Brand over body

  As a former philosophy major, I am fascinated by the business of brands. They bring about the postmodern day quest of tackling one of the oldest philosophical conundrums by asking the question, “What is real?”  Is the product the reality or is the brand?  Is what exists on the store shelves the brand, or is it the idea of the product that lives in the consumer’s mind?

 

It’s a debate as old as the ancients.  

 

In presentations I give, I often refer to brands as software and products as hardware.  Brands are the brains.
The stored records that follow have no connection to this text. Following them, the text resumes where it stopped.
First-principles data

formula & system & functional & remark & result \\
\hline
a-In–Ga–Zn–O with cation ratio In:Ga:Zn = 10:1:1 & In atom (neighbours O at 2.04, 2.07, 2.11 and 2.14 Å; nearest metal Ga at 3.26 Å; 2.46 Å from the defect) at an O vacancy (charge +1; the missing O was bonded to 3 In and 1 Ga; nearest metals Ga at 1.9 Å, In at 2.3 Å, In at 2.5 Å, In at 2.8 Å and In at 3.5 Å) & DFT (r2SCAN) & a learned potential made the glass; this form is never the stable one in HSE06 & atomic s spin population ρ$_{s}$ in the PAW sphere 0.005 electrons; atomic p spin population (PAW sphere) 0.005 electrons; d spin density integrated over the atom's PAW sphere 0.005 electrons \\
a-InGaO (In:Ga = 3:1) & O atom (neighbours Ga at 2.06 Å (which has 4 O), In at 2.09 Å (4 O), In at 2.20 Å (6 O), In at 2.63 Å (6 O); 2.82 Å from the defect) at an O vacancy (charge +1; the missing O was bonded to 3 In and 1 Ga; nearest metals Ga at 1.7 Å, In at 1.9 Å, In at 2.4 Å, In at 3.2 Å and Ga at 3.4 Å) & DFT (r2SCAN) & a learned potential made the glass; it may ionize in a larger cell; this form is never the stable one in HSE06 & atomic s spin population ρ$_{s}$ in the PAW sphere 0.014 electrons; atomic p spin population (PAW sphere) 0.064 electrons \\
amorphous phase of InGaZnO$_{4}$ (270 K/ps quench) & Ga atom (neighbours O at 1.82, 1.83 and 1.86 Å; nearest metal Zn at 3.18 Å; 1.84 Å from the defect) at an O vacancy (charge +1; the missing O was bonded to 2 Ga and 1 Zn; nearest metals Ga at 1.8 Å, Ga at 2.0 Å, Zn at 2.5 Å, Zn at 3.1 Å and In at 3.3 Å) & LAK on r²SCAN geometries & a learned potential made the glass; this form is never the stable one in HSE06 & atomic s spin population ρ$_{s}$ in the PAW sphere 0.043 electrons; atomic p spin population (PAW sphere) 0.060 electrons; d spin density integrated over the atom's PAW sphere 0.007 electrons \\
amorphous In-Ga-Zn oxide (In:Ga:Zn = 3:1:1) & H atom (neighbours Zn at 1.73 Å (which has 3 O), In at 1.90 Å (5 O); nearest O at 2.74 and 2.83 Å) at an O vacancy holding one H (charge 0; as H on metal; the missing O was bonded to 3 In; nearest metals In at 1.9 Å, In at 2.1 Å, In at 2.5 Å, Zn at 2.6 Å and In at 3.6 Å) & HSE06 on r²SCAN geometries & a learned potential made the glass; this form is never the stable one in HSE06 & atomic s spin population ρ$_{s}$ in the PAW sphere 0.029 electrons \\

Products are the arms and legs.  Products you can touch and bang around.  Software is like the mind.  It’s ephemeral, invisible.  

 

While a company can make many products and those products can vary, (PCs, Tablets, Cell Phones, etc.), their needs to be a (CPU) central processing unit that makes all of its parts connect, make rational sense and provide it a soul.

 

Given this historic dichotomy, when high-tech titan Hewlett-Packard recently announced they are getting out of the hardware business, some saw it as simply a practical economic decision.  After all, the group’s profits from that business are only a mere 13%.  

 

But look closer and something else is going on.  Their move follows a muddled, hurly-burly, zig/zag pattern unable to sync up mind and body.

 

Earlier in the decade, H-P made a monumental meal with a merger to Compaq Computer so it could get into the PC business.  Then, in 2008, it ate Electronic Data Systems (EDS) and soon after swallowed Palm entering mobile and last year gobbled up 3Com Corp.  Furthermore, their latest announcement comes on the heels of their recently purchased U.K. software and data analysis company, Autonomy.

 

In a recent article from the Wall Street Journal bluntly titled, “Hewlett-Packard to Computers: Drop Dead”, it opines that H-P, a company with a rich electronics history dating back to the Great Depression has lost faith in the personal computer (that goes for tablets, and Palm-made cell phones too.)

 

But with such a diet, no wonder H-P’s stock has keeled over.

 

What is the mind and soul of the H-P brand—hardware, software, networking, mobile?  Where’s its head?  What’s it stand for?

 

With a down economy, fierce category killing rivals like the iPad and a broader move away from PCs to cloud computing, their CEO Leo Apotheker heaved. After such a shmorgishborg, I’d be so queasy, I would too.

 

To get over the hangover, H-P plans, like IBM did seven years earlier, to get out of the PC biz and move into the more profitable world of consulting.

 

If it says focused, doesn’t mix up the menu, stays true to its core, then okay.  

 

The key here is that to succeed, the mind (the brand) has to concentrate and lead, while the body needs to stay lean and fit.  

 

Philosophically, I’d liken it to mind over matter.  So too for business, it’s brand over product.